Q26 Chairman: Last year we had two major conferences, one in Hong Kong and the other in Montreal. Do you think these conferences occurred in two parallel universes? Was there any connection that you could perceive between them that was quite clearly being made by the UK Government?

  Mr Pendleton: Not as far as I can see. There is a reticence at the WTO to take on the climate change and environment debate. It is there, there is a committee within the WTO that considers it but not from the point of view of how environment/climate change applications might ultimately be trade restricting because, of course, the WTO is about removing things which are trade restricting. There is a disconnect there and I think that is important because I think we have to raise the issue of climate change at the WTO and raise the issue of trade in COPMOP.

Q27 Chairman: In UK terms do you see DFID's role as being key to that?

  Mr Pendleton: It is key to that because DFID has a presence at both and so it is key to making those linkages. What I cannot say because I do not know is whether you have the same staff going to each, I suspect not and whether if you do not there is a good linkage within DFID about those staff talking to each other.
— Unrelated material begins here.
Simulation summary

According to PBEsol ΔSCF on r2SCAN+rVV10 geometries, a surface N atom (bonded to 2 H and Si, and to Al of the adsorbate; 0.9 Å below the adsorbate-free surface's top heavy atom) beside intact adsorbed AlMe3 on non-crystalline Si3N4 functionalized with NH2 at 4.3 groups/nm² and NH at 4.3 groups/nm² (surface coverage 0.86 nm⁻²) (remark: its lab check passed, but had no case like this; one small patch, and a learned potential made the glass; the surface is metastable, as it has a lower form) has a core-level N 1s binding energy (from the vacuum level of the adsorbate-free surface, calibrated to one measured line) of 403.22 eV and a core-level N 1s binding-energy shift (relative to the substrate's own line) of 2.06 eV. At the ωB97M-V//ωB97X-D3(BJ) level, the gas-phase dissociative electron attachment e⁻ + AsMe2(SMe) → AsMe(SMe) + CH3⁻ (remark: not checked against measurements) shows a thermochemical threshold energy at 0 K of 2.52 eV. At the TASK level, interstitial H near the interface of nitrided SiO2 on 4H-SiC(11-20) (depth of 3.8 Å in amorphous SiO2 from interface 2, 1 N neighbor(s) in charge state +1, 1 Si neighbor(s) in charge state -1) (remark: one site in one model; its depth differs with its charge; the same calculation in HSE06 missed its lab check) shows an effective correlation energy U (charge 0) of -2.93 eV. According to r2SCAN+rVV10, ZrO2 in the tetragonal P42/nmc structure with Ga replacing 3.12% of the cations and F replacing 1.56% of the anions (stress-free, Zr31GaO63F SQS supercell, one configuration) has a volume per cation site of 33.58 Å³. At the PBE0-D3(BJ) level, gaseous CH2NCCH shows a shortest C-H distance of 1.060 Å, a longest C-H distance of 1.09 Å, a C-C distance of 1.20 Å, a shortest C-N distance of 1.270 Å and a longest C-N distance of 1.33 Å. At the HSE level, Pd replacing Hf in monoclinic hafnium(IV) oxide in P21/c, no. 14 (total spin moment of 1 μB in the -3 charge state and 0 μB in the -4 charge state) (remark: it has rearranged away from the named sites; a lower electronic state was found; one vibration describes it poorly; such barriers missed their lab check, and real ones can be far lower) shows a classical capture barrier from the configuration-coordinate curves (electron capture at charge -3) of 0.69 eV and a Marcus capture barrier (electron capture at charge -3) of 0.13 eV. At the B2GP-PLYP-D3(BJ)//ωB97X-D3(BJ) level, gaseous GaH3(thf) (name: trihydrido(tetrahydrofuran)gallium) (remark: not checked against measurements) shows a vertical ionization energy of 9.81 eV and an adiabatic ionization energy of 8.57 eV. According to r²SCAN, an O atom (bonded to 2 In and 1 Ga; 2.95 Å from the defect) at an O vacancy (charge +2; the missing O was bonded to 3 In and 1 Ga; nearest metals Ga at 2.1 Å, In at 2.5 Å, In at 2.5 Å, In at 2.7 Å and In at 3.3 Å) in amorphous In-Ga-Zn oxide (In:Ga:Zn = 3:1:1) (remark: not checked against measurements; a learned potential made the glass; without the cell's charged background, about 0.2 eV higher per unit of positive charge; with the core hole its sign may differ) has an initial-state O 1s binding-energy shift (relative to its element's mean in the defect-free film) of -0.01 eV and an initial-state O 1s binding-energy shift (relative to the same atom without the defect) of 0.07 eV.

What I know from Christian Aid, a big organisation, is that that may well not take place and that would be a very good thing because I do not think those two agendas can be divorced from one another.

Q28 Chairman: Is it different NGOs that cover each or do NGOs like Christian Aid try to be there at both? How would the NGO world try to make this linkage?
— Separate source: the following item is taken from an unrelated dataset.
Simulation summary

monoclinic Lu2O3 (C2/m)
functional: G0W0 from r²SCAN
calculated excess of the least direct gap over the band gap by G0W0, before the exciton: 0.00 eV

  Mr Pendleton: We were not in Montreal. We have been at COP Summits before. We nearly always have a presence at G8 Summits. Obviously both climate and development were linked at the G8 Summit in Gleneagles and because of that focus on trade we have had a presence at WTO Summits in recent years. There is a linkage and there is a linkage because we have much smaller resources, there are fewer people and so the people that tend to do those things, such as myself, are one and the same.

Q29 Chairman: Andrew, thank you very much for your evidence this morning which has been very helpful and comprehensive.

  Mr Pendleton: Thank you very much for asking us to come along.